BOOK REVIEW: The One and Only Bob by Katherine Applegate

”Maybe it’s easier to forgive others once you’ve learned to forgive yourself.”

Not gonna lie here, I’ve been eagerly awaiting the release of Katherine Applegate’s The One and Only Bob since the end of 2019; but I didn’t purchase a copy until now because I was terrified that it wouldn’t live up to the utter amazingness that is The One and Only Ivan. After watching the Disney+ film of Ivan’s installment, however {if you haven’t seen it yet, stop what you’re doing and go watch. it. now.}, I knew that I needed more Bob in my life, and here we are.

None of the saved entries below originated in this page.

* B3 BeSe: B3LYP heat of formation -1.0 eV atom⁻¹
* W in Im3̄m: rVV10 volume 16 Å³ per atom; vs measured: volume 15.85 Å³/atom (diffraction)
* calcium iron antimonide CaFe₄Sb₁₂ in Im3̄: BEEF-vdW m_spin(Fe) 0.69 Bohr magnetons
* SrCd2Sb2 in P-3m1, on the r2SCAN+rVV10 structure: PBE0 calculated E_g (direct) 1.23 eV
* silver iodide AgI in F4̄3m: B3LYP heat of formation -0.5 eV atom⁻¹; vs measured: formation enthalpy -14.91 kcal/mol (zinc blende (γ))
* Pr3Ga3Ge2O10S3 in P-62c: PBEsol volume 15 Å³ per atom
* Nb-Ga compound Nb₅Ga₃ in I4/mcm: AM05 heat of formation -0.4 eV atom⁻¹; vs measured: formation enthalpy -212 kJ/mol (powder, high-temperature direct synthesis calorimetry)
* TbB2 in P6/mmm: vdW-DF2 volume 13 Å³ per atom; vs measured: volume 12.20 Å³/atom (diffraction)
* layered perovskite O₄RuSr₂: vdW-DF2 (remark: in its own antiferromagnetic order) magnetization M 0.0 μ_B/atom
* chalcopyrite CdSiAs2 in I-42d: HSE06+D3 (remark: of the electrons alone, at long wavelengths) index of refraction (n) 3.22, linear birefringence 0.0298
* strontium bismuth oxide SrBi₂O₆ in P3̄1m: BLYP lattice constant a 5.718 Å, cell length c 5.486 Å; vs measured: a = 5.541, c = 5.34 Å (diffraction)
* cesium erbium zinc telluride CsErZnTe₃ in Cmcm: MS2 heat of formation -1.1 eV atom⁻¹
* α-F₂HK: r²SCAN lattice constant a 5.613 Å, cell length c 6.732 Å; vs measured: a = 5.67, c = 6.81 Å (tetragonal)
* cubic Laves phase Co₂Sc: rVV10 lattice constant a 6.909 Å; vs measured: a = 6.921 Å (C15 Cu2Mg type)
* ilmenite-type MgO₃Ti: AM05 elastic stiffness constant C33 263 GPa, elastic stiffness constant C44 78.2 GPa, elastic stiffness constant C66 92.9 GPa
* rocksalt ClRb in Fm3̄m: PBEsol (remark: of the electrons alone, at long wavelengths) index of refraction (n) 1.55, linear birefringence 0.000; vs measured: refractive index 1.465 (at 10000 nm)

Broken out into four parts, The One and Only Bob gives us the perspective of Bob, the tiny albeit feisty terrier who once shared a cage with the infamous Ivan. Today, Bob has left behind the Exit 8 Big Top Mall and Video Arcade and taken up residence with Julia and George, who dote on him and take him on frequent trips to visit Ivan and Ruby at their new home at a local zoo. Which is where Bob is when a life-changing hurricane-meets-tornado hits, forcing every animal, friend or foe, to put their differences aside and band together to survive.

In all truth, Parts 1 and 2, while enjoyable, were not the standouts for The One and Only Bob; serving mainly as an update on the characters we grew to love in its predecessor, and giving only the slimmest glimpse into Bob’s past. The past that, even now, he has been unable to put behind him enough to fully trust humans. The true story begins within the pages of Parts 3 and 4, when Bob finally feels confident enough to show his vulnerable side, revealing chunks of his puppyhood and subsequent mistreatment by the hands of humans to reflect on how those incidences shaped him into the dynamite dog he is today; and allowing him the chance to break down the barriers that were making him incapable of full love.

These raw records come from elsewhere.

{"compound": "Sc5Ni2Bi", "space_group": "I4/mcm", "method": "r2SCAN", "shear modulus G [GPa]": 16, "elastic modulus (E) [GPa]": 44}
{"compound": "orthorhombic Ag2Tl2GeTe4", "space_group": "Fmm2, no. 42", "method": "r2SCAN+rVV10", "shear modulus G [GPa]": 13, "elastic modulus (E) [GPa]": 34}
{"compound": "tetragonal iron trigallide (FeGa3)", "space_group": "P42/mnm, no. 136", "method": "r2SCAN", "shear modulus G [GPa]": 75, "elastic modulus (E) [GPa]": 186}
{"compound": "triclinic nickel(II) metavanadate", "method": "r2SCAN+U+rVV10", "shear modulus G [GPa]": 64, "elastic modulus (E) [GPa]": 162}
{"compound": "orthorhombic VTi3C4", "space_group": "Cmmm, no. 65", "method": "r2SCAN", "shear modulus G [GPa]": 207, "elastic modulus (E) [GPa]": 498}
{"compound": "orthorhombic PdSr", "space_group": "Cmcm, no. 63", "method": "r2SCAN", "shear modulus G [GPa]": 20, "elastic modulus (E) [GPa]": 53}
{"compound": "CuAu-ordered In0.5Ga0.5P", "method": "r2SCAN+rVV10", "shear modulus G [GPa]": 43, "elastic modulus (E) [GPa]": 110}
{"compound": "orthorhombic RuCoSc", "space_group": "Imma, no. 74", "method": "r2SCAN", "shear modulus G [GPa]": 53, "elastic modulus (E) [GPa]": 144}
{"compound": "cubic IrOsZrSc", "space_group": "F-43m, no. 216", "method": "r2SCAN", "shear modulus G [GPa]": 96.9, "elastic modulus (E) [GPa]": 250}
{"compound": "triclinic V4Na3O12", "space_group": "P1, no. 1", "method": "r2SCAN", "shear modulus G [GPa]": 25, "elastic modulus (E) [GPa]": 67}
{"compound": "tetragonal Pa4MnO10", "space_group": "I4/m, no. 87", "method": "r2SCAN+U", "shear modulus G [GPa]": 78, "elastic modulus (E) [GPa]": 206}
{"compound": "TiV6Mo3", "space_group": "P21/m", "method": "r2SCAN", "shear modulus G [GPa]": 53, "elastic modulus (E) [GPa]": 145}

What’s remarkable about Katherine Applegate is her ability to present truly heavy topics in a format that is accessible, understandable, and virtually considered light reading for even the tiniest of readers. She introduces the concept of animal rights and kindness in a way that leaves such an impression on you – whether you are 4 or 94; and that, my friends, is talent.

Yes, this is labeled as a middle grade book, but I cannot recommend it enough. The reading is quick {I finished it in its entirety in less than 2 hours}; but the characters live on in your mind {and heart!} long after the last page is turned. While you will find no spoilers here, I will say that the ending put the biggest smile on my face, and that smile appears time and time again whenever I think of this book. Please don’t miss this one.

Star Rating: *****



ellie said...

Applegate is always a favorite! Sounds like a wonderful book for gift-giving! Awesome review!

Caitlin'nMegan said...

Sounds delightful! Love her work!

Better Left Unsaid said...

Beautiful review! Sounds like a wonderful read!

R's Rue said...

Going to purchase this. Thank you

Why Girls Are Weird said...

Totally need to read this!

R's Rue said...

How are you sweet friend?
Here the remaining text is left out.